On November 12, the security officials for the Bramanat al-Mashaeekh area moved in. They suspected at least part of the cell was getting ready to leave, and so once they saw all the men had entered the compound the two officers called for backup and drove to the house. They parked their car across the driveway gate to ensure the insurgents could not flee by car, and then knocked on the door. One of the insurgents opened, and after a brief exchange invited the officers in for tea. “We knew they would probably kill us after the tea,” one of the two officers told me, “but we had to keep them there.”
Thankfully the other General Security units arrived shortly after and the cell was arrested without a shot fired. Laptops and phones were recovered, providing invaluable evidence on the cell’s domestic and international connections. The officers believe the cell was establishing an operations base in the villa to support more coordinated insurgent attacks in the future.
Gaining Local Support
The two officers who led the operation stressed repeatedly the importance that the support of the local community played in this operation, and in maintaining stability in Bramanat al-Mashaeekh more generally.
Upon arriving in the subdistrict in December 2024, the small group of General Security officers quickly reached out to the local notables. “We did not know this area, its geography, its culture or its history, so we knew we needed to work with the locals,” explains one of the officers who had served here since Assad fell. They quickly met with the community’s leaders and encouraged them to establish a Civil Council to help resolve local disputes and serve as an intermediary between the security forces and the people. This council shares information with the General Security, but also serves as a trusted mediator for locals who are too scared to approach the security forces to voice complaints and questions.

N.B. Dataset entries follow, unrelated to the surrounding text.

First-principles data

Compound; Symmetry; Case; experiment; Theory; Remark; top zone-centre optical mode [cm⁻¹]
cubic ordered In0.75Ga0.25N; P-43m, No. 215; -; -; DFT-PBEsol; without LO-TO splitting; 596
cubic Ca3AsCl3; Pm-3m, No. 221; -; -; DFT-PBEsol; without LO-TO splitting; 243
PbBrI; P3m1; -0.8% biaxial strain in the (0001) plane; -; rev-vdW-DF2; without LO-TO splitting; 120
cubic perovskite CaCsCl3; -; -; -; DFT (LDA); without LO-TO splitting; 303
hexagonal ReSeTe; P-6m2, No. 187; -; -; optB88-vdW; without LO-TO splitting; 241
orthorhombic AuLiO; Fddd, No. 70; -; -; DFT-PBE; without LO-TO splitting; 495
Ge3N4; P31c; -; Ge3N4 (Fd-3m): highest zone-centre phonon = 854 cm⁻¹ (polycrystal, Raman); DFT-PBE; without LO-TO splitting; 851
3R-CuScO2; -; +0.75% [11-20]/[1-100] shear strain; -; DFT-PBEsol; without LO-TO splitting; 693
orthorhombic CuPd3; Cmmm, No. 65; -; -; EAM (force field); without LO-TO splitting; 232
trigonal Al2ScBP4; P3m1, No. 156; -; -; PET-MAD-S 1.6 (machine-learned potential); without LO-TO splitting; 669
orthorhombic Al2NiCo; Pmn21, No. 31; -; -; PET-OMat-S (machine-learned potential); without LO-TO splitting; 379
ε-TiH2; I4/mmm; +1.6% biaxial strain in the (001) plane; -; DFT-r2SCAN; without LO-TO splitting; 1405
monoclinic CSi3O8; C2/m, No. 12; -; -; MACE-MPA-0 (machine-learned potential); without LO-TO splitting; 1002
tetragonal NbTe4; P4/mcc, No. 124; -; -; PET-OMAD-S (machine-learned potential); without LO-TO splitting; 227
anatase TiO2; I41/amd, No. 141; uniaxial [110] strain of +2%; unstrained TiO2 (anatase, I41/amd): highest zone-centre phonon = 639 cm⁻¹ (powder, Raman); GFN1-xTB (tight binding); without LO-TO splitting; 530
rhombohedral ordered Mg0.5Zn0.5Se; R3m, No. 160; -; -; PBE+D4; "doubtful; without LO-TO splitting"; 288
Simulation summary

When CrMnAs (Cu2Sb type, P4/nmm) is measured, the ordered moment is 3.14 μB (for Mn, M(II) site, mainly Mn). According to PBEsol, CrMnAs (P4/nmm) (remark: doubtful) has a density of states within about 0.2 eV of the Fermi level of 1.088 states/eV per atom, a spin polarisation near the Fermi level of -0.39 %, a largest spin moment on one atom of 2.522 μB, a magnetocrystalline anisotropy (positive for an easy axis) of -0.054 meV/atom, a magnetocrystalline anisotropy per volume (positive for an easy axis) of -0.668 MJ/m³ and an orbital moment of the most magnetic element of 0.018 μB.
According to r²SCAN, Zn2EuSb2 (P-3m1) has a density of states within about 0.2 eV of the Fermi level of 0.526 states/eV per atom, a spin polarisation near the Fermi level of 93.86 % and a largest spin moment on one atom of 6.553 μB.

First-principles data

Crystal & Space group & System & Theory & Remark & Result \\
\hline
lacunar spinel Mo$_{4}$GaSe$_{8}$ & - & - & LAK & - & magnetic moment 0.1 μB per atom \\
TiAl & Pm-3m, cubic & with the lattice vectors of ScAl & PBEsol+U & without LO-TO splitting & highest zone-center phonon 236 cm⁻¹ \\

Simulation summary

rev-vdW-DF2 predicts that the reaction SiCl2OC(CH3)(CHC(CH3)(O))* → acac* + SiCl2* on Si-terminated MnP-type RhSi(011) (axes b < a < c) (acac: acetylacetonate) (remark: the saddle has no imaginary mode on a rigid slab) has a stretched O-Si bond length in the TS geometry (bond breaking) of 1.85 Å, a net Bader charge of the adsorbate at the transition state of -0.63 e and a ZPE correction to the forward barrier of -0.05 eV.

Simulation summary

r2SCAN meta-GGA predicts that an O atom (neighbours Zn at 1.97 Å (which has 3 O), Zn at 2.06 Å (4 O), In at 2.13 Å (5 O), In at 2.28 Å (5 O); 5.88 Å from the defect) at an O vacancy (charge +1; the missing O was bonded to 2 In, 1 Ga and 1 Zn; nearest metals Ga at 1.9 Å, Zn at 2.4 Å, In at 2.7 Å, In at 2.8 Å and Zn at 3.4 Å) in low-density a-InGaZnO4 model with ρ = 4.75 g·cm⁻³ (remark: not checked against measurements; a learned potential made the glass; this form is never the stable one in HSE06) has an isotropic ¹⁷O hyperfine constant a_iso of -54.8 MHz, a smallest-magnitude principal value of the ¹⁷O hyperfine tensor of -39.8 MHz, an oxygen-17 principal hyperfine parameter A of intermediate magnitude of -39.9 MHz and a largest-magnitude ¹⁷O A-tensor principal component of -84.6 MHz.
DFT results

Crystal	Symmetry	Functional	Formation energy from the elements [eV/atom]
Ag2MgPb	P63/mmc	LAK	0.17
Computed values

Ti4InN (space group P21/m) was studied in r2SCAN, where its a-axis lattice constant equals 4.403 angstrom, its unit-cell parameter b equals 5.843 angstrom and its cell length c equals 7.412 angstrom.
Computed values

1. D019 Ir3W: optB86b-vdW density of states within about 0.4 eV of the Fermi level 0.585 states/eV per atom
2. In2Pd4Ca, slab model of the (100) surface, film thickness ~8 Å, plane indexed on the ordered lattice, Tl replacing the outermost In atoms: DFT (LDA) work function 4.3 eV
3. cubic Cu3Ru4O12 (Im-3, cubic): DFT-r2SCAN lattice constant a 7.306 Å
4. Co (Fm-3m), Hf substituting for Co, 1 in 27: PET-OMat-S (machine-learned potential) substitution energy -0.1 eV
5. rhombohedral GaTe (R-3m, rhombohedral): r²SCAN+D3(BJ) volume 30 Å³/atom; vs lab value: GaTe (C2/m): volume 29.94 Å³/atom (diffraction)
6. tetragonal RuSrGe3(100) (I4mm, tetragonal), 8.9 Å thick: DFT-PBEsol surface energy 1.0 J/m2
7. tetragonal In2AgSc3 (P4/mmm, tetragonal): HISS density of states within about 0.2 eV of the Fermi level 0.449 states/eV per atom
8. tetragonal BiCu2La5 (I4/mcm, tetragonal), Pb substituting for Bi, substituted fraction x = 1/4: optB88-vdW density of states within about 0.4 eV of the Fermi level 1.210 states/eV per atom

DFT results

formula, space group, system, theory, E_vac − E_F [eV]
Mg8AuAl2, Immm, "(001) surface, 21.4 Å film", BEEF-vdW, 4.0
tetragonal Ta5Rh4Pt, P4/mmm, "(110) slab, 6.0 Å slab", DFT-PBEsol, 4.5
Calculated properties

| formula | symmetry | theory | electrical resistivity of a square nanowire 8 nm wide at 300 K [μΩ-cm] |
|---|---|---|---|
| hexagonal Ti2CS | P6_3/mmc | DFT (PBEsol) | 42.0 |
| hexagonal Li2Rh2PdZn | P-6m2 | DFT (PBEsol) | 12.6 |
| hexagonal Hf2ZrN | P6_3/mmc | DFT (PBEsol) | 115.8 |
| hexagonal LiOsPt2 | P-6m2 | DFT (PBEsol) | 11.5 |
| hexagonal LiAuSn | P6_3/mmc | DFT (PBEsol) | 19.5 |
| L12 NbIr3 | - | DFT (PBEsol) | 22.3 |
| trigonal SrAlSi2 | P-3m1 | DFT (PBEsol) | 61.4 |
| hexagonal BaCu | P6_3/mmc | DFT (PBEsol) | 47.4 |
| tetragonal Li5MgSi2 | P-4m2 | DFT (PBEsol) | 33.5 |
| tetragonal BaCaAs | I4/mmm | DFT (PBEsol) | 80.0 |
| hexagonal CuIn | P6/mmm | DFT (PBEsol) | 17.1 |
| cubic LiRh2Sn | Fm-3m | DFT (PBEsol) | 19.3 |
| formula | case | method | remark | Gibbs energy of the reactant complex relative to the separated reactants (25 °C) [kJ/mol] | Gibbs energy of the first transition state relative to the separated reactants (Si-O forms, 25 °C) [kJ/mol] | Gibbs energy of the intermediate relative to the separated reactants (adduct, 25 °C) [kJ/mol] | Gibbs energy of the second transition state relative to the separated reactants (Si-O breaks and H transfer, 25 °C) [kJ/mol] | Gibbs energy of the product complex relative to the separated reactants (25 °C) [kJ/mol] |
|---|---|---|---|---|---|---|---|---|
| the aqueous cleavage of the Si-O bond of Si(OSiH3)2Cl-OSiH3 (a cluster model of SiO2) by H3PO4 | 3 further explicit waters, etchant at 1 mol/L, associative path | ωB97M-V/SMD//B3LYP-D4 | this method missed its lab check | 35.0 | 52.4 | 43.6 | 79.3 | 49.1 |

Simulation summary

When TiWCoAl<sub>6</sub> (No. 3) is calculated with PET-OMat-S (machine-learned potential), the formation energy is -0.18 eV/atom.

Calculated properties

MoLuO4 (C2/c, #15) | r²SCAN with independent particles and HSE06's gap, where absorption reaches 1 per μm (remark: by direct transitions alone, 0.44 eV above the indirect gap) | photon energy at which absorption reaches 1 per μm 1.95 eV
perovskite calcium manganite (Pnma, #62) | r²SCAN with independent particles and HSE06's gap, where absorption reaches 1 per μm | photon energy at which absorption reaches 1 per μm 2.64 eV
Tl2CdSnTe4 (I-42m), gap: own, wavelength: 589, thickness: 500 | r²SCAN with independent particles and HSEsol's gap, where absorption reaches 1 per μm (remark: by direct transitions alone, 0.69 eV above the indirect gap) | photon energy at which absorption reaches 1 per μm 1.37 eV
olivine-type sodium lutetium germanate, gap: HSE06, wavelength: 589, thickness: 500 | r²SCAN with independent particles and HSE06's gap, where absorption reaches 1 per μm (remark: by direct transitions alone, 0.16 eV above the indirect gap) | photon energy at which absorption reaches 1 per μm 5.79 eV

Computed values

We ran HSE06 hybrid DFT on CaIrFeGe2 [F222] and found that its atomic volume is 18 Å^3/atom.
When Zr2TiCu [P4/mmm] is calculated with DFT (PBEsol) (remark: without LO-TO splitting), the ω_max(Γ) is 239 cm⁻¹.
When Mg5HgS2Te4 [P3m1] is calculated with PET-OMat-S (machine-learned potential), the min. optical phonon freq. at Γ (imag. as negative) is 19.29 cm⁻¹.
When MgYAu2Zn2 [P-3m1] is calculated with AM05, the atomic volume is 18 Å^3/atom.
We ran HSE06+D3(BJ) on GaSe [C2/m] and found that its atomic volume is 24 Å^3/atom. Experimentally, GaSe (P63/mmc) has a volume of 24.24 Å³/atom (diffraction).
When ordered Mg0.5Zn0.5O [R3m] (biaxial ε∥ = +2.4%, (10-10) plane) is calculated with MS-B86bl, the strain energy per atom is 8.800 meV/atom and the mean in-plane stress σ∥ (positive = tensile) is 4.343 GPa.
We ran DFT (PBEsol) on Zr3B4 [Immm] and found that its electronic DOS in a window of about ±0.2 eV centered on the Fermi energy is 0.470 states/eV per atom, its arithmetic mean of the Voigt and Reuss shear moduli is 172.9 GPa, its E_VRH is 404.1 GPa, its Hill-averaged Poisson ratio is 0.168, its longitudinal sound velocity vl (polycrystalline) is 8.262 km s⁻¹ and its transverse wave speed cT in a polycrystalline solid is 5.218 km s⁻¹.
We ran DFT (PBEsol) on Pd2AgB [R3m] and found that its computed band gap is 0.0 eV.
We ran DFT (PBEsol) on CsLiSnBr4Cl2 [C2] and found that its electron effective mass m* is 0.85 m₀.
We ran MACE-MPA-0 (machine-learned potential) on V6PtZn [Pm-3] and found that its longitudinal sound velocity vl (polycrystalline) is 5.261 km s⁻¹, its transverse wave speed cT in a polycrystalline solid is 2.691 km s⁻¹ and its θD^el is 375.2 K.
We ran DFT-LDA on Rb2Li2Cd2Se3S [C2] (remark: doubtful: it includes the strain energy of another functional's geometry) and found that its heat of formation is -1.1 eV atom⁻¹.
When CoPd7 [I4/mmm] is calculated with MACE-MPA-0 (machine-learned potential), the bulk elastic modulus is 153 GPa.
We ran SevenNet-l3i5 (machine-learned potential) on hafnon (HfSiO4) (biaxial ε∥ = -1%, (110) plane) and found that its atomic volume is 11 Å^3/atom. When unstrained HfSiO4 (I41/amd) is measured, the volume is 10.73 Å³/atom (diffraction).
When Mo3Rh2Co [P-6m2] (at 2 GPa) is calculated with r2SCAN meta-GGA (remark: without LO-TO splitting), the ω_max(Γ) is 226 cm⁻¹.
We ran r2SCAN meta-GGA on NiSi2 [Fm-3m] (+2% uniaxial strain along [110]) (remark: without LO-TO splitting) and found that its ω_max(Γ) is 351 cm⁻¹.
When ZrCoNiGa [Imm2] is calculated with r2SCAN meta-GGA, the electronic DOS in a window of about ±0.4 eV centered on the Fermi energy is 0.259 states/eV per atom, the spin polarisation of the electronic states near the Fermi level is 41.53 % and the maximum local spin moment is 1.510 μB.
We ran vdW-DF-cx+U on Sc2MgO4 [R3m] and found that its electron effective mass m* is 0.82 m₀.
When Ca4SnTe5 [I4/mmm] is calculated with optB86b-vdW, the computed band gap is 0.8 eV.
When ZrMoS4 [Pm] is calculated with r2SCAN meta-GGA, the computed band gap is 0.0 eV.
We ran r2SCAN+rVV10 on SrCdOSe [P63mc] and found that its directionally averaged hole effective mass (harmonic mean) is 0.440 m₀.
When Pb3Sn2Se4Te [R3m] is calculated with DFT (PBEsol), the heat of formation is -0.5 eV atom⁻¹.
When CaAuAgGe2 [I-4m2] is calculated with SG4, the atomic volume is 20 Å^3/atom.
When In7P5Sb2 [R3m] is calculated with PET-OMat-S (machine-learned potential), the bulk elastic modulus is 49 GPa.
We ran DFT (PBEsol) on Ba2Au3Pb [Pmm2] (on the lattice of Ba2Au3Ge) and found that its min. optical phonon freq. at Γ (imag. as negative) is 26.62 cm⁻¹.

Task: estimate the PET-OMAD-S (machine-learned potential) result for CuAg3 [P6_3/mmc].
Answer: formation energy 0.1 eV/atom

Q: What does r²SCAN give for InAl3La4O4 [I4mm]?
A: The formation energy is -2.1 eV/atom.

First-principles data

| formula | symmetry | functional | result |
|---|---|---|---|
| BiAuO2 | #15 | r2SCAN | density 9.00 g/cm3; E_coh 3.58 eV per atom; electronic DOS g(E_F) 0.03 per eV per atom |
| Pd5PtSnSi2 | #6 | r2SCAN | density 10.94 g/cm3; energy above the convex hull of competing phases 18 meV/atom; E_coh 4.96 eV per atom; electronic DOS g(E_F) 0.19 per eV per atom |
| Cs2InBTe5 | Cc | r2SCAN+rVV10 | density 4.80 g/cm3; energy above the convex hull of competing phases 98 meV/atom; E_coh 3.14 eV per atom |
| LaAc2GaN3 | #4 | r2SCAN | density 8.35 g/cm3; energy above the convex hull of competing phases 17 meV/atom; E_coh 5.27 eV per atom; electronic DOS g(E_F) 0.06 per eV per atom |
| CsMg2RhSb3O11(OH) | #2 | r2SCAN | density 5.49 g/cm3; energy above the convex hull of competing phases 7 meV/atom; E_coh 4.49 eV per atom |
| LiSr3AlSb2Se2 | P21/c | r2SCAN+rVV10 | density 4.45 g/cm3; energy above the convex hull of competing phases -4 meV/atom; E_coh 3.97 eV per atom |
| Ca3N4 | #12 | r2SCAN | density 2.73 g/cm3; energy above the convex hull of competing phases 45 meV/atom; E_coh 4.35 eV per atom |
| Ag3CdGa2Te6 | #6 | OFR2 | density 6.06 g/cm3; electronic DOS g(E_F) 0.32 per eV per atom |
| Ti2Ge2N | #186 | r2SCAN | density 6.11 g/cm3; E_coh 5.20 eV per atom; electronic DOS g(E_F) 0.527 per eV per atom |
| Y2Te2Se | #166 | r2SCAN | density 5.13 g/cm3; energy above the convex hull of competing phases 104 meV/atom; E_coh 4.82 eV per atom |
| NaAlC | #129 | r2SCAN | density 2.60 g/cm3; energy above the convex hull of competing phases 186 meV/atom; E_coh 4.04 eV per atom |
| TaNTe | #129 | r2SCAN | density 7.10 g/cm3; energy above the convex hull of competing phases 246 meV/atom; E_coh 5.64 eV per atom; electronic DOS g(E_F) 0.56 per eV per atom |
| MgHf12InGe4C6 | #174 | r2SCAN | density 11.12 g/cm3; E_coh 6.71 eV per atom; electronic DOS g(E_F) 0.35 per eV per atom |
| TaNbC | #62 | r2SCAN | density 11.35 g/cm3; energy above the convex hull of competing phases 27 meV/atom; E_coh 7.96 eV per atom |
| Be4PaN4 | #87 | r2SCAN | density 7.01 g/cm3; energy above the convex hull of competing phases 138 meV/atom; E_coh 5.78 eV per atom |
| AgAl15O24 | #146 | r2SCAN | density 4.26 g/cm3; energy above the convex hull of competing phases 55 meV/atom; E_coh 6.18 eV per atom |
DFT results

With PBEsol, we obtain for ordered In0.5Ga0.5N (Cm, #8) (under +1.8% shear between [100] and [010]) a nearest-neighbor distance averaged over all atoms of 1.998 angstrom, a smallest first-neighbour distance of gallium of 1.923 angstrom and a longest Ga bond length in the first coordination shell of 2.015 angstrom.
According to rev-vdW-DF2, C$_{2}$H$_{6}$ bound to the (001) face of β-Mo$_{2}$N terminated by both molybdenum and nitrogen (remark: this method missed its lab check on binding energies) has a harmonic Gibbs free energy of adsorption at 10 Pa and 200 °C of 0.69 eV, a harmonic Gibbs free energy of adsorption at 10 Pa and 300 °C of 0.90 eV and a harmonic Gibbs free energy of adsorption at 10 Pa and 400 °C of 1.10 eV.
According to r2SCAN+rVV10//rev-vdW-DF2, SiI$_{2}$* on Si-terminated TiSi(210) (cell axes b < c < a) (remark: the same calculation in rev-vdW-DF2 missed its lab check on binding energies; a bond is so stretched that an adsorbate may be little more than its pieces) has a harmonic Gibbs free energy of adsorption at 10 Pa and 200 °C of -1.79 eV, a harmonic Gibbs free energy of adsorption at 10 Pa and 300 °C of -1.52 eV and a harmonic Gibbs free energy of adsorption at 10 Pa and 400 °C of -1.26 eV.
According to RPBE//rev-vdW-DF2, MoOBr3 adsorbed on Si-terminated hexagonal MoSi2(10-11) (remark: the same calculation in rev-vdW-DF2 missed its lab check on binding energies; the surface itself rearranges; some starts fell apart, so it may be short-lived) has a harmonic Gibbs free energy of adsorption at 10 Pa and 200 °C of 0.08 eV, a harmonic Gibbs free energy of adsorption at 10 Pa and 300 °C of 0.39 eV and a harmonic Gibbs free energy of adsorption at 10 Pa and 400 °C of 0.70 eV.
According to r2SCAN+rVV10//rev-vdW-DF2, MoCp(CO)2(NO) adsorbed on Mo(110) (remark: the same calculation in rev-vdW-DF2 missed its lab check on binding energies; some starts fell apart, so it may be short-lived) has a harmonic Gibbs free energy of adsorption at 10 Pa and 200 °C of -5.18 eV, a harmonic Gibbs free energy of adsorption at 10 Pa and 300 °C of -4.84 eV and a harmonic Gibbs free energy of adsorption at 10 Pa and 400 °C of -4.50 eV.
At the optB88-vdW//rev-vdW-DF2 level, SiH$_{4}$ on Si-terminated NbSi$_{2}$(10-12) (remark: the same calculation in rev-vdW-DF2 missed its lab check on binding energies; some starts fell apart, so it may be short-lived) shows a harmonic Gibbs free energy of adsorption at 10 Pa and 200 °C of 0.46 eV, a harmonic Gibbs free energy of adsorption at 10 Pa and 300 °C of 0.70 eV and a harmonic Gibbs free energy of adsorption at 10 Pa and 400 °C of 0.94 eV.
At the RPBE//rev-vdW-DF2 level, TiBr3 adsorbed on Al-terminated Al3Ti(110) (remark: the same calculation in rev-vdW-DF2 missed its lab check on binding energies; the program warned about an electronic state) shows a harmonic Gibbs free energy of adsorption at 10 Pa and 200 °C of -0.21 eV, a harmonic Gibbs free energy of adsorption at 10 Pa and 300 °C of 0.06 eV and a harmonic Gibbs free energy of adsorption at 10 Pa and 400 °C of 0.34 eV.
According to optB88-vdW//rev-vdW-DF2, Ta(CH$_{3}$O)$_{5}$ on Si-terminated TaSi$_{2}$(10-12) (remark: the same calculation in rev-vdW-DF2 missed its lab check on binding energies) has a harmonic Gibbs free energy of adsorption at 10 Pa and 200 °C of -0.02 eV, a harmonic Gibbs free energy of adsorption at 10 Pa and 300 °C of 0.34 eV and a harmonic Gibbs free energy of adsorption at 10 Pa and 400 °C of 0.69 eV.
According to rev-vdW-DF2, SiF$_{3}$CH$_{3}$ on Si-terminated CoSi$_{2}$(111) (remark: this method missed its lab check on binding energies) has a harmonic Gibbs free energy of adsorption at 10 Pa and 200 °C of 0.86 eV, a harmonic Gibbs free energy of adsorption at 10 Pa and 300 °C of 1.08 eV and a harmonic Gibbs free energy of adsorption at 10 Pa and 400 °C of 1.30 eV.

Over time, the actions of the Civil Council and the officers eased tensions in the community. As one officer in the nearby Sheikh Badr station explained, “after the liberation the two sides were afraid of each other, but it is improving every day now.”

The relationship was further strengthened on March 6. That night, groups of insurgents surrounded the three General Security offices in Sheikh Badr district, quickly capturing the small, isolated forces. In Bramanat, the officers were held by insurgents for 24 hours, but the Civil Council’s intervention through their own social networks ensured the men weren’t executed (as happened in nearby Dreikish). Other locals then managed to rescue the officers and sneak them out to Tartous city. Three days later, these men returned at the head of the army columns entering Sheikh Badr, ensuring no massacres were committed against the Alawi population. In the following months, the General Security officers at the Bramanat office responded swiftly to any complaints about locally-deployed military units, ensuring soldiers who harassed locals or committed violations were removed from the area.
The General Security members in Bramanat now make social calls to peoples’ homes, sit at cafes and chat with passerby’s. They repeatedly cite the experiences of nearby Qadmus district, where the security officials there have worked closely with the local Ismaili and Alawi community leaders, as a model they sought to emulate in Bramanat.
The results speak for themselves. Across the coast there has been growing tensions within the Alawi community between those who want to work with the new government and those who either oppose any engagement or who explicitly support armed insurgency. The latter have increasingly attacked the former as “traitors", while some more moderate Alawis view those who work with the government as simply being opportunistic informants. Yet in Bramanat, the work of the civil council and actions of the security officers have successfully countered much of these internal divisions while also resulting in genuine stability and peace.